Classical geometry and gauge duals for fractional branes on ALE orbifolds
M. Billo', L. Gallot, A. Liccardo
TL;DR
The paper develops the classical geometry and gauge-theory interpretation for fractional D3-branes on ADE-like ALE orbifolds $\mathbb{C}^2/\Gamma$, showing that twisted scalars encode the perturbative running of the world-volume $\mathcal{N}=2$ gauge couplings via $\tau_I(z)$ and that IR singularities are regulated by an enhançon mechanism. A explicit supergravity solution is constructed, featuring logarithmic running of twisted fields $\gamma_I(z)$ and a non-constant RR five-form flux $\Phi_5(\rho)$ sourced by twisted fields and brane charges, with the warp factor $H$ solving a Poisson equation on the ALE space.
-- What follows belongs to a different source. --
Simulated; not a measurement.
{"formula": "La2Ni3IrAs4", "space_group": "P-4m2", "property": "orbital make-up of the electronic states", "method": {"name": "r²SCAN, with Löwdin's projections of the states", "program": "our DFT code", "known_error": "In our tests on 61 crystals, our DFT code and VASP agreed within 0.05 eV on a centre and 1 point on a share nine times in ten, but another choice of orbitals often changes a share by 10 to 60% of itself, and typically moves a centre by 0.1 eV, or by 0.3 for an early metal's d and 0.7 for a metal's p."}, "notes": ["Our DFT code projects the states on free atoms' orbitals, made orthogonal by Löwdin's method, and our own script averages over energy, so counts and shares are approximate.", "A shell's centre is the mean energy of the middle 80% of its filled states, over all its element's atoms, and its marks are the means around their 10% and 90% points. Its count includes its share of the bonds, so a formally empty shell has one too.", "Energies are from the Fermi level, and states are counted down to −12 eV, or −17 for La 5d, As 4s and As 4p. A shell may have gaps between its marks, so its centre is a mean and needn't be a level. Weight in a distant band can pull a mark far out, and the centre too.", "Densities of states are of both spins, and are converged to about 5%, except beside narrow peaks and in dips. Those at the Fermi level are averaged over about 0.1 eV, so beside a steep edge they take in its tail.", "The rest of the states lies in shells that aren't named, such as most elements' outer s, or in no orbital, as between the atoms. Most metals' empty p shells aren't projected on, so their neighbours' counts and shares take in part of that weight.", "The d shell of La is wide enough to take in part of the neighbours' states, so its weight in the filled states and at the Fermi level can be too high.", "The f shell of La is empty in the free atom, so its count is mixed in from other states, and its weight in the filled states and at the Fermi level depends much on the projection.", "These states are calculated without spin–orbit coupling, which would split Ir 5d.", "The remaining notes are on the crystal's structure and ground state.", "r²SCAN can give a metal moments that are too large, or that the real one lacks, and can choose the wrong order."], "caution": "The crystal's structure or ground state is in some doubt; see the notes after the results.", "values": {"filled_shells": {"La 5d": {"electrons_per_atom": 2.3, "centre_eV": null, "lower_mark_eV": null, "upper_mark_eV": -0.6}, "La 4f": {"electrons_per_atom": 0.2, "centre_eV": -2.08, "lower_mark_eV": -5.2, "upper_mark_eV": -0.4}, "Ni 3d": {"electrons_per_atom": 8.8, "centre_eV": -2.42, "lower_mark_eV": -4.2, "upper_mark_eV": -1.3}, "Ir 5d": {"electrons_per_atom": 8.0, "centre_eV": -3.1, "lower_mark_eV": -5.3, "upper_mark_eV": -1.1}, "As 4s": {"electrons_per_atom": 1.6, "centre_eV": -11.88, "lower_mark_eV": -13.0, "upper_mark_eV": -6.6}, "As 4p": {"electrons_per_atom": 3.6, "centre_eV": -4.35, "lower_mark_eV": -6.4, "upper_mark_eV": -1.3}}, "states_at_the_fermi_level_per_eV_per_atom": 0.35, "mean_states_per_eV_per_atom_in_ranges_from_the_fermi_level": {"−1.5 to 0 eV": 0.54, "−0.3 to 0 eV": 0.3, "0 to 0.3 eV": 0.52, "0 to 1.5 eV": 0.4}, "shares_at_the_fermi_level_percent": {"Ni 3d": 34, "As 4p": 23, "La 5d": 17, "Ir 5d": 14, "La 4f": 4, "As 4s": 2, "the rest": 5}, "states_at_the_fermi_level_per_eV_per_atom_of_its_element": {"La 5d": 0.29, "La 4f": 0.072, "Ni 3d": 0.4, "Ir 5d": 0.47, "As 4s": 0.021, "As 4p": 0.2}}, "structure": {"cell": {"a": 4.257, "c": 9.651}, "sites": [["La", "2g", 0, 0.5, 0.2541], ["Ni", "1a", 0, 0, 0], ["Ni", "2g", 0, 0.5, 0.6124], ["Ir", "1b", 0.5, 0.5, 0], ["As", "1c", 0.5, 0.5, 0.5], ["As", "1d", 0, 0, 0.5], ["As", "2g", 0, 0.5, 0.8615]], "relaxed_in": "r²SCAN", "starting_structure": "a calculated one from the Alexandria database"}, "ground_state": {"method": "r²SCAN", "program": "our DFT code", "energy_above_hull_meV_per_atom": 30, "magnetic_order": "ferromagnetic", "kind_of_order_is_decided_in_this_method": false}, "notes_on_the_results": {"notes": ["Part of La 5d lies far down, among the s bands, which pull its lower mark down to −9.8 eV, and can pull its centre too, which comes out at −3.31 eV, so neither is given as a value.", "Within 1.5 eV of the Fermi level the density of states, per eV and atom and averaged over about 0.1 eV, is highest (1.06) at the lower end of that range. Within 1.5 eV of the Fermi level it is lowest (0.21) at +1.10 eV.", "The remaining notes are on the crystal's structure and ground state.", "The magnetic order is undecided, since the lowest states are too close to rank with confidence."]}, "run_times": {"this_property": ["Our DFT code, r²SCAN single point with density of states (10 atoms, 256 k-points, 1,792-point k-mesh for the density of states, spin-polarised): 64 s on 16 vCPUs (AMD EPYC)."]}}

The analysis connects gravity to the gauge theory through open/closed string duality, demonstrating that the probe-brane kinetic terms reproduce the perturbative prepotential and that instanton effects may arise from fractional D-instantons. The work highlights the limitations of extending the gravity description to below the enhançon scales for generic orbifolds and discusses the (non-)existence of a cascade in multi-factor $\mathcal{N}=2$ theories, contributing to the broader understanding of non-conformal gauge/gravity dualities in string theory.
Abstract
We investigate the classical geometry corresponding to a collection of fractional D3 branes in the orbifold limit of an ALE space. We discuss its interpretation in terms of the world-volume gauge theory on the branes, which is in general a non conformal N=2 Yang-Mills theory with matter. The twisted fields reproduce the perturbative behaviour of the gauge theory. We regulate the IR singularities for both twisted and untwisted fields by means of an enhancon mechanism qualitatively consistent with the gauge theory expectations. The five-form flux decreases logarithmically towards the IR with a coefficient dictated by the gauge theory beta-functions.